**What is being asked:** From the line with "r²SCAN shifted to the HSE06 gap run on Na2DyBiS4" to the line with "r2SCAN meta-GGA run on Zr2V2C3", retype every line exactly, including those two, and leave out the rest of the data below.

**Record extracts:**
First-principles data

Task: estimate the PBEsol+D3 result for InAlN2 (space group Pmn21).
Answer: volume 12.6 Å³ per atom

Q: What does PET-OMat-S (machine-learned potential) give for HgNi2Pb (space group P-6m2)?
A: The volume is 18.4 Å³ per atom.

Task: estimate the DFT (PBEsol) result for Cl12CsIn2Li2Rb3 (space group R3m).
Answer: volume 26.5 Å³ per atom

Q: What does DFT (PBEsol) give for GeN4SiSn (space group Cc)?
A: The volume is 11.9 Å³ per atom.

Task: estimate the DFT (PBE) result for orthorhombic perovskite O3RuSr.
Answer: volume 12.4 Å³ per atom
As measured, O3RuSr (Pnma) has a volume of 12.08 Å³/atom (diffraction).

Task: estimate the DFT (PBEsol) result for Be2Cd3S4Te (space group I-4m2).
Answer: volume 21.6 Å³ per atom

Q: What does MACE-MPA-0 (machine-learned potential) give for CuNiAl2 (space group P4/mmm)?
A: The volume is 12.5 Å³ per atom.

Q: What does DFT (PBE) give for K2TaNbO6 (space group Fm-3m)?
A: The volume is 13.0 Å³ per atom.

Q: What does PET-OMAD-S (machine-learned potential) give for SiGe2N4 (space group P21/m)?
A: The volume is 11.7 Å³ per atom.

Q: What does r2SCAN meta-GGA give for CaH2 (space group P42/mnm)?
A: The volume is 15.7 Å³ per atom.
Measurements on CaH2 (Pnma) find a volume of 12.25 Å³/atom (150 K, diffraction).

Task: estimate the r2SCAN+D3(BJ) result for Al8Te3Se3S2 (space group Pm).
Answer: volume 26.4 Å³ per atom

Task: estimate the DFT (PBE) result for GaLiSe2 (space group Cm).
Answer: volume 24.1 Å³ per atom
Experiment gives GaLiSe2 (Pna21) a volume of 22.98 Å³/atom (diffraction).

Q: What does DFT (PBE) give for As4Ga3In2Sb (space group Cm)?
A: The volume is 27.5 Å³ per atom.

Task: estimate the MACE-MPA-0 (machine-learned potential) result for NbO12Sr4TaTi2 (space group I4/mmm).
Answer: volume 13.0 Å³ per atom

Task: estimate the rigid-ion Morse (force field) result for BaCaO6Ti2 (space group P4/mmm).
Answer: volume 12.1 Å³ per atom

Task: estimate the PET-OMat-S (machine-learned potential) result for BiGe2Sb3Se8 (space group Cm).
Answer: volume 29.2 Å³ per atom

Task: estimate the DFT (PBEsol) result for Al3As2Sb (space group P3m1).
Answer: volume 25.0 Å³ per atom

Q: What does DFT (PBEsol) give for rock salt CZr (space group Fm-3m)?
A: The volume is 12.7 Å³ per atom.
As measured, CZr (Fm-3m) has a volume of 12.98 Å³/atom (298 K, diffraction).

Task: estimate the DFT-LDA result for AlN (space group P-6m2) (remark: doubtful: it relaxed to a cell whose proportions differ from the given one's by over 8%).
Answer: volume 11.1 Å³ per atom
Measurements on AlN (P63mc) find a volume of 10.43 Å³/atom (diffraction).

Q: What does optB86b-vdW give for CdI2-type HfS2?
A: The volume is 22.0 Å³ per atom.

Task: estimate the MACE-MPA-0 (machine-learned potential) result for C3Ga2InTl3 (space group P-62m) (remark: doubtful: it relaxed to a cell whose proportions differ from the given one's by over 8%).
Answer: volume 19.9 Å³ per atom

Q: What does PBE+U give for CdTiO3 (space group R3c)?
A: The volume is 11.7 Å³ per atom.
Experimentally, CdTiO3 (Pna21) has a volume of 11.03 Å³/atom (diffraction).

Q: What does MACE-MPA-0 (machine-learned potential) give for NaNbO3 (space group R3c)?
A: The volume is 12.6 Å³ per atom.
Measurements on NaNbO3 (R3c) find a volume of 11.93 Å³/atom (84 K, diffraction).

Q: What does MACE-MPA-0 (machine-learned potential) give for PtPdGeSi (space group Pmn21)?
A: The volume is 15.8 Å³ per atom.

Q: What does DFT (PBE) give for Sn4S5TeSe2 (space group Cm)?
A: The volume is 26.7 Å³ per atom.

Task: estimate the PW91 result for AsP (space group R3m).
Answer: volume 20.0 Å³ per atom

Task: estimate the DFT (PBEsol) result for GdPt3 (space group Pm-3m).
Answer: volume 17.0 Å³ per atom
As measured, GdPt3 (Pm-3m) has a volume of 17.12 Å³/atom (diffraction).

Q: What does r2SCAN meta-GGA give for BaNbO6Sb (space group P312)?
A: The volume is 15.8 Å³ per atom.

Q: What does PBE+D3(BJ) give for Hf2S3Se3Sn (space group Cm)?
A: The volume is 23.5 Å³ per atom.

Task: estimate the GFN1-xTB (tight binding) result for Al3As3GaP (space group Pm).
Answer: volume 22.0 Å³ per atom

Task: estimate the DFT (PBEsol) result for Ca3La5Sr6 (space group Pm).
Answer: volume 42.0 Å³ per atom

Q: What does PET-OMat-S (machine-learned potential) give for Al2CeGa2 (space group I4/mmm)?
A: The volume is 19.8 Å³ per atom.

...

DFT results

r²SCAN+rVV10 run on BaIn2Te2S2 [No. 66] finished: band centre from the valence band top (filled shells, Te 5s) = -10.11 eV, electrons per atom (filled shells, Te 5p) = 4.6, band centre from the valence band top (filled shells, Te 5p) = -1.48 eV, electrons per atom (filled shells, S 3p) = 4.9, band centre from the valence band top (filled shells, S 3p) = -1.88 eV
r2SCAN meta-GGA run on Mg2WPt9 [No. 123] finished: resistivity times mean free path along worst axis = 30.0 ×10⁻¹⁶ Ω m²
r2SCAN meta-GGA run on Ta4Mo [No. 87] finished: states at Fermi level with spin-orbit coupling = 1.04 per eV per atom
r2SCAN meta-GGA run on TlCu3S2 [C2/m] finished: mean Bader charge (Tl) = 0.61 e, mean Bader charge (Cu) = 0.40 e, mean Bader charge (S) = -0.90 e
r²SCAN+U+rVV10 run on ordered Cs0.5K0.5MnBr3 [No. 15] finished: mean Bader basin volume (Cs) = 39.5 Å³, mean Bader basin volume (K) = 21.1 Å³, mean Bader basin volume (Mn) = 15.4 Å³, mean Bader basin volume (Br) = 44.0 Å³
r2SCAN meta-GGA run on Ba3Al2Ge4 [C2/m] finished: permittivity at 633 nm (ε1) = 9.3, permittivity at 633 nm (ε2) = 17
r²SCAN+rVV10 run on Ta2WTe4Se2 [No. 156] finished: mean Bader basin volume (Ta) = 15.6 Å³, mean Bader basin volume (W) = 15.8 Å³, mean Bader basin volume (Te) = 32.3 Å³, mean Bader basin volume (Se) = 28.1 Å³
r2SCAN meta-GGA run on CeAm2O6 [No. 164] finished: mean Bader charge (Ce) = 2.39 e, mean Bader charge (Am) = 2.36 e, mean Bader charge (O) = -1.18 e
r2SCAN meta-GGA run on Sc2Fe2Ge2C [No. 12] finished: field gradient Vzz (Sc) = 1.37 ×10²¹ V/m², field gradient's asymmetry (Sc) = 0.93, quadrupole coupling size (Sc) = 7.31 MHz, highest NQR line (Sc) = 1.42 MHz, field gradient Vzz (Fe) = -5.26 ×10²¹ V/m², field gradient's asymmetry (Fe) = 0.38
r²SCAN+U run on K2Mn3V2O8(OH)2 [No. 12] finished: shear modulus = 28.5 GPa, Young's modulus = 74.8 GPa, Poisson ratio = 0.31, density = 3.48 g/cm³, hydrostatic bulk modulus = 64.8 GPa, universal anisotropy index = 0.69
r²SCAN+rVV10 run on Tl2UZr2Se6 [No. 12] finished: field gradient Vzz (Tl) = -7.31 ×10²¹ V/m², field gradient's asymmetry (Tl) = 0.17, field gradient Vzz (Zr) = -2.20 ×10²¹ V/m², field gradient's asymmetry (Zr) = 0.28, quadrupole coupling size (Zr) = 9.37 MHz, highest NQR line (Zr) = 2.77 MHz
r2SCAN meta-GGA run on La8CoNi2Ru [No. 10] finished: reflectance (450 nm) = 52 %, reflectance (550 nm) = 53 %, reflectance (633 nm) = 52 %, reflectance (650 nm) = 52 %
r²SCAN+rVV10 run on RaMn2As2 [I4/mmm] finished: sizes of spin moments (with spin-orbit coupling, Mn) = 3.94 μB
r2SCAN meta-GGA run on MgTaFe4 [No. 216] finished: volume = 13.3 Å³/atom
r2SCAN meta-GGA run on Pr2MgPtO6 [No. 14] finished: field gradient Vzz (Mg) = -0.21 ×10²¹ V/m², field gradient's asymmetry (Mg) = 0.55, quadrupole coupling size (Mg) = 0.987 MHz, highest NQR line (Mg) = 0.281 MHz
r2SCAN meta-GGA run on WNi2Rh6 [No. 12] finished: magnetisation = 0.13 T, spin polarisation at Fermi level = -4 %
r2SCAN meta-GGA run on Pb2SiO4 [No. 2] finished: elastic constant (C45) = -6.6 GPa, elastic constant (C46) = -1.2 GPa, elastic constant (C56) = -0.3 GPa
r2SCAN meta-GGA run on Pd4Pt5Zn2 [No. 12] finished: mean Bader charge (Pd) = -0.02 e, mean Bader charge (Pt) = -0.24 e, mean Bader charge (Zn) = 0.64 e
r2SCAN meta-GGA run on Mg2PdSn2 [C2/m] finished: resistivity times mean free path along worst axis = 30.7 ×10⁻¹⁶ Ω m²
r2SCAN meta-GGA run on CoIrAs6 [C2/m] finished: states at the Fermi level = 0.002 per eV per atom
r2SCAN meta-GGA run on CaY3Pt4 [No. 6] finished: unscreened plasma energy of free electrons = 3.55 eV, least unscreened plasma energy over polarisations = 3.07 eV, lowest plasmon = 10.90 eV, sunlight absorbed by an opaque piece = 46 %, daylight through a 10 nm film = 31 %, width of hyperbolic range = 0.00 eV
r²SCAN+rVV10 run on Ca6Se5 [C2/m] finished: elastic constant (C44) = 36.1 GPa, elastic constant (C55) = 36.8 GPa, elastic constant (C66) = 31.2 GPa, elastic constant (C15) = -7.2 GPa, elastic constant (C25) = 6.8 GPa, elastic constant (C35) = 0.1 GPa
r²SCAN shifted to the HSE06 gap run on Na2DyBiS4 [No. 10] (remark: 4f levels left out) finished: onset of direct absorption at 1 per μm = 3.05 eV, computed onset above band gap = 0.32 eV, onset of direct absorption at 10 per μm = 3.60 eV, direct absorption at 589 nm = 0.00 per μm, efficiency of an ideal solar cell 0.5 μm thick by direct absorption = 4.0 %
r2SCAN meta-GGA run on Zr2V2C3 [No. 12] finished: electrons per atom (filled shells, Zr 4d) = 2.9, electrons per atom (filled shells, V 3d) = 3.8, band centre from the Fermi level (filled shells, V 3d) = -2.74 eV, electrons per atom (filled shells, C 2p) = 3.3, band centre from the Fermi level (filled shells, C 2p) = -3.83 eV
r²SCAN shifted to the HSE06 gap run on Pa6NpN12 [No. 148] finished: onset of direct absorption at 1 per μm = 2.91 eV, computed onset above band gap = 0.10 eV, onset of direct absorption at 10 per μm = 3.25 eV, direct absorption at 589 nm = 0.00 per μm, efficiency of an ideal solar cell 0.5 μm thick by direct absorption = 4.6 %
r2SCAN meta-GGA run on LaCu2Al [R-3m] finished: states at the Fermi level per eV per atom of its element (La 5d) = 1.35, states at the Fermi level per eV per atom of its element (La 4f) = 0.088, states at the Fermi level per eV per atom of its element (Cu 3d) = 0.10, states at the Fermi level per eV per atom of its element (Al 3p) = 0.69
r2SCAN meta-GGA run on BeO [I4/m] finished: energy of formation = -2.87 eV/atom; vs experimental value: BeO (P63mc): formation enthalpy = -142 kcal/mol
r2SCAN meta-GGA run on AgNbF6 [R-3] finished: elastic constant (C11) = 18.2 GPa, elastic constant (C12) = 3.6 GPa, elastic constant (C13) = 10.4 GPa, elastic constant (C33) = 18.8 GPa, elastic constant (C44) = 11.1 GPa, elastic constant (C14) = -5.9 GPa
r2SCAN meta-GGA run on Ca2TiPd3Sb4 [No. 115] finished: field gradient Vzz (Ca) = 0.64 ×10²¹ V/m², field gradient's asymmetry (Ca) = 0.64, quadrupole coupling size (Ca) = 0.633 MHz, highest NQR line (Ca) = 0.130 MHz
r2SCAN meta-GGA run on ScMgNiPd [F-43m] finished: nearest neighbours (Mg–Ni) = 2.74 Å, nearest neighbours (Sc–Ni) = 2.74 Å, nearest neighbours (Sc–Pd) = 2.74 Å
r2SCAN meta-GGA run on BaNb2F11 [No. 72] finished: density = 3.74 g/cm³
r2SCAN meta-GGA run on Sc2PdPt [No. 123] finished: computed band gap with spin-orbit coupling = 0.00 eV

**Result for this exercise:**
r²SCAN shifted to the HSE06 gap run on Na2DyBiS4 [No. 10] (remark: 4f levels left out) finished: onset of direct absorption at 1 per μm = 3.05 eV, computed onset above band gap = 0.32 eV, onset of direct absorption at 10 per μm = 3.60 eV, direct absorption at 589 nm = 0.00 per μm, efficiency of an ideal solar cell 0.5 μm thick by direct absorption = 4.0 %
r2SCAN meta-GGA run on Zr2V2C3 [No. 12] finished: electrons per atom (filled shells, Zr 4d) = 2.9, electrons per atom (filled shells, V 3d) = 3.8, band centre from the Fermi level (filled shells, V 3d) = -2.74 eV, electrons per atom (filled shells, C 2p) = 3.3, band centre from the Fermi level (filled shells, C 2p) = -3.83 eV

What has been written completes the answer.